III. APPLICATION OF ARTICLE 41 OF THE CONVENTION
- Article
41 of the Convention provides:
“If the Court finds that there has been a
violation of the Convention or the Protocols thereto, and if the
internal law of the High Contracting Party concerned allows only
partial reparation to be made, the Court shall, if necessary, afford
just satisfaction to the injured party.”
A. Damage
- The
applicants claimed 14,005,464 euros (EUR) in respect of pecuniary
damage and EUR 45,000 in respect of non-pecuniary damage.
- The
Government contested these claims.
- The
Court does not discern any causal link between the violation found
and the pecuniary damage alleged; it therefore rejects this claim. On
the other hand, the Court accepts that the applicants must have
suffered non-pecuniary damage, such as distress and frustration, on
account of the duration of the proceedings, which cannot be
sufficiently compensated by the finding of a violation alone. Having
regard to its case-law and making its assessment on an equitable
basis, the Court awards the applicants jointly a total sum of EUR 900
under this head.
B. Costs and expenses
- The
applicants also claimed EUR 11,854 for the costs and expenses
incurred before the Court.
- The
Government contested the applicants' claim.
- According
to the Court's case-law, an applicant is entitled to reimbursement of
his costs and expenses only in so far as it has been shown that these
have been actually and necessarily incurred and were reasonable as to
quantum.

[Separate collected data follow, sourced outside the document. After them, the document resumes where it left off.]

monoclinic YBr<sub>3</sub> (C2/m) was studied in ML-r²SCAN+rVV10, where its vibrational free energy (200 K) equals -18.4 meV/atom.
orthorhombic N<sub>2</sub>SeGe<sub>2</sub>Cl (Pbca) was studied in ML-HSE06+D3, where its density equals 4.00 g/cm³.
ML-r2SCAN+rVV10 predicts that PtSeS in P2_12_12_1, #19 has a mean lattice thermal conductivity with one isotope of each element at 300 K by the Boltzmann equation in r2SCAN of 36 W/(m K).
ML-DFT (r2SCAN) predicts that BaCd on an a-ZrO2 substrate, with 2 interfacial O atoms per nm² (remark: a learned potential made the glass) has a unrelaxed work of separation of 2.7 J/m².
ML-r2SCAN+rVV10 with HSE06 band edges predicts that hexagonal NbB2(10-11) on orthorhombic Sr2Si(001) (remark: this method failed a lab check) has an electron barrier of 0.4 eV.
ML-DFT (r2SCAN) gives RbMg4SbO7 in P6_3mc, #186 (remark: without LO-TO splitting) a highest zone-center phonon frequency of 749 cm⁻¹.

crystal; space group; functional; result
Al3 Ca2 Cl3 O12 Sr7; P1; ML-r²SCAN shifted to the HSE06 gap; Δn (long-wavelength limit) 0.008
Cu7 Ga1; Im-3m; ML-DFT (r2SCAN); energy of the lowest non-ferromagnetic order relative to the ferromagnetic state 4 meV per magnetic atom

Output of a DFT surrogate for possibly hypothetical materials

Crystal, Space group, System, Method, Remark, Result
Mg16ThSi7O32, I-42m, -, ML-r2SCAN+D4, -, static permittivity 10.0
RhTaOs, Imma, (121) surface, ML-r²SCAN, -, surface energy 2.70 J/m²
Rh2P in contact with CdSe(000-1), -, -, ML-r²SCAN, -, interface energy 1.09 J/m²
Rh3Pt5, P4/mmm, -, ML-r²SCAN, -, shear modulus 100 GPa
Sr4As2O, Cc, (021)-oriented surface, ML-r2SCAN+rVV10, -, surface energy 0.83 J/m²
amorphous Ga40As7Se53, -, -, ML-r2SCAN+rVV10, a learned potential made the glass, Young's modulus 39.9 GPa
amorphous Au54Fe33B13, -, -, ML-r²SCAN, a learned potential made the glass; the modulus is about 15% above a fully relaxed glass's, Young's modulus 83 GPa
Ga(SH)S, Amm2, -, ML-r2SCAN+rVV10, -, mean electron mass 0.40 electron masses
Surrogate-model predictions for possibly hypothetical materials.

At the ML-DFT-r2SCAN level, Sc2Ni2Cu (Immm) shows an elastic stiffness constant C33 of 175 GPa. At the ML-r2SCAN+rVV10 level, CuAu(101) on RhSi(001) (FeSi structure) shows an interfacial distance of 2.00 Å. According to ML-r2SCAN+rVV10, NbIn3S6 (R-3m) has a reflectance at a wavelength of 650 nm of 22.5 %. According to ML-DFT-r2SCAN, a neutral Ti vacancy in LaZr4Ti4 (I4/m) has a total magnetic moment difference (cell with one vacancy minus perfect cell) of 0.767 μB.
According to ML-DFT (r2SCAN), Y2IrAuIn4 (Amm2) has an ε2^inter(0.75 eV) of 28.8.
At the ML-DFT (r2SCAN) level, LaZn6SiGe3 (P-6m2) shows an ε2^inter(0.75 eV) of 36.1.
According to ML-DFT (r2SCAN), YbFe3B4Pd3 (P6/mmm) has an ε2^inter(0.75 eV) of 48.9.
According to ML-DFT (r2SCAN), AlAuAg4 (Cmmm, orthorhombic) has an ε2^inter(0.75 eV) of 41.6.
According to ML-DFT (r2SCAN), Mg2RhRu (P63/mmc) has an ε2^inter(0.75 eV) of 27.1.
According to ML-DFT (r2SCAN), Ca6Cu3Sn2Pt (Cccm) has an ε2^inter(0.75 eV) of 30.1.
According to ML-DFT (r2SCAN), Ca6La2CoNi12B16Rh3 (P-4m2, tetragonal) has an ε2^inter(0.75 eV) of 38.9.
According to ML-DFT (r2SCAN), Mo6Co3V3Al4Nb3Sc3 (P2_1/m, monoclinic) has an ε2^inter(0.75 eV) of 57.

* film of tetragonal CuMnAs (110) on hexagonal NaO (0001): ML-r2SCAN+rVV10 with HSE06 band edges (remark: this method failed a lab check) electron barrier height 2.22 eV
* film of cubic ZrB12 (110) on rhombohedral InSe (0001): ML-r2SCAN+rVV10 with HSE06 band edges (remark: this method failed a lab check) electron barrier height 0.18 eV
Estimates, from a fitted model

For each compound: ML-estimated fundamental gap [eV]; ML-estimated bulk modulus [GPa]
monoclinic CrKGe2O6 [P21/c], 2.96, 90
BiNaAs2O6, 3.28, 53
LiLuGeO4, 5.59, 120
Li0.96Rb0.04SbTe2, 0.19, 27
Li2ZnSn0.61Si0.39S4, 3.02, 45
Hf0.1Zr0.9TaN3, 1.60, 260
PbCrLa2Cs4O9, 2.23, 44
BaNa2O2, 4.38, 58
tetragonal SrLi0.7SiAg1.3S4 [I-42m], 2.70, 54
CdSe0.98S0.02, 1.73, 53
Al0.03Ce0.97ZnSnS4, 1.83, 49
Ir4SrSb2Ge4, 0.40, 130
Nd3Ge2IO8, 4.21, 100
Rb2PbCl3Br3, 2.35, 13
Bi2Br2SO11, 3.92, 42
Ag2Rb2B2Se5, 2.28, 17
K2.7Rb0.3CrC6N6, 3.82, 18
NaSrInAs2, 1.01, 41
orthorhombic La3Y2Mg6.33S7O4 [Imma], 2.10, 90
SrPd3S4, 0.72, 100
Ni3As2WO9, 2.80, 110
cubic Au2Sr3Ge2Se8 [I-43d], 1.81, 39
Tb2Se3, 1.77, 75
AlSb0.97As0.03, 1.63, 57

A fitted model's guesses for materials that may not exist (not simulated directly).

compound  theory  unrelaxed work of separation [J/m²]
monolayer SnO contacted by Pt3Sn(111)  ML-r2SCAN+rVV10  1.9
monolayer BiOCl on Sn(100)  ML-r2SCAN+rVV10  0.3
monolayer ZrS2 contacted by ZrSiSe  ML-r2SCAN+rVV10  0.3
monolayer SnS2 contacted by PdTe2  ML-r2SCAN+rVV10  0.2
monolayer MoSe2 contacted by TiS2  ML-r2SCAN+rVV10  0.3
monolayer Bi2Se3 contacted by Tl(0001)  ML-r2SCAN+rVV10  0.5
monolayer MoSe2 on CoSi2(110)  ML-r2SCAN+rVV10  0.7
monolayer BiOI contacted by TiSe2  ML-r2SCAN+rVV10  0.2
monolayer PtS2 contacted by Ir(111)  ML-r2SCAN+rVV10  1.8
monolayer MoSSe (Se side down) contacted by ZrSiS  ML-r2SCAN+rVV10  0.3
monolayer Bi2Se3 contacted by Sb(01-12)  ML-r2SCAN+rVV10  0.3
monolayer ZrS2 contacted by HfN(100)  ML-r2SCAN+rVV10  2.2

{"compound": "Ag2BeSnS4", "space_group": "I-4", "system": "Sb(Sn)", "method": "ML-hybrid DFT (HSE06)", "remark": "further charges may be stable", "transition level above valence band (0/-1) [eV]": 1.64}
{"compound": "Zn (0001) coating on LiYF4 (112)", "method": "ML-r2SCAN+rVV10", "remark": "this method failed a lab check", "work of separation [J/m²]": 0.31}
{"compound": "cubic RbBr (110) deposited on cubic Si (110), coincidence cell 2", "method": "ML-r2SCAN+rVV10 with HSE06 band edges", "valence offset (film less substrate) [eV]": -3.18}
{"compound": "CdHg7O8", "space_group": "Fm-3m", "method": "ML-r2SCAN+U+rVV10", "shear modulus [GPa]": 18.5}
{"compound": "Na2(BPO3F)2·5H2O", "space_group": "C2/c", "method": "ML-r2SCAN+rVV10", "bulk modulus [GPa]": 31.9}
{"compound": "Sc4Ni3C5", "space_group": "P-31m", "method": "ML-DFT (r2SCAN)", "formation energy [eV/atom]": -0.45}
{"compound": "Cr in Pt at 400 K", "method": "ML-DFT (r2SCAN)", "free energy of segregation to grain boundaries [eV]": 0.05}
{"compound": "Pd", "system": "Pt in dilute solid solution", "method": "ML-DFT (r2SCAN)", "heat of solution from its element [eV]": -0.10}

Gd3GaO6 (110)/Zn2SiO4 (11-20) was studied in ML-r²SCAN+rVV10 (remark: this method failed a lab check), where its work of separation equals 1.62 J/m².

In the present case, regard being had to the information in
its possession and the above criteria, the Court considers it
reasonable to award the sum of EUR 500 under this head.
C. Default interest
- The
Court considers it appropriate that the default interest should be
based on the marginal lending rate of the European Central Bank, to
which should be added three percentage points.
FOR THESE REASONS, THE COURT UNANIMOUSLY
- Declares the complaint concerning the excessive
length of the proceedings admissible and the remainder of the
application inadmissible;
- Holds that there has been a violation of Article
6 § 1 of the Convention;
- Holds
(a) that
the respondent State is to pay the applicants jointly, within three
months from the date on which the judgment becomes final in
accordance with Article 44 § 2 of the Convention,
the following amounts to be converted into New Turkish liras at the
rate applicable at the date of settlement and free of any taxes or
charges that may be payable:
(i) EUR
900 (nine hundred euros) in respect of non-pecuniary damage,
(ii) EUR
500 (five hundred euros) in respect of costs and expenses;
(b) that
from the expiry of the above-mentioned three months until settlement
simple interest shall be payable on the above amounts at a rate equal
to the marginal lending rate of the European Central Bank during the
default period plus three percentage points;
- Dismisses the remainder of the applicants' claim
for just satisfaction.
Done in English, and notified in writing on 14 June 2007, pursuant to
Rule 77 §§ 2 and 3 of the Rules of Court.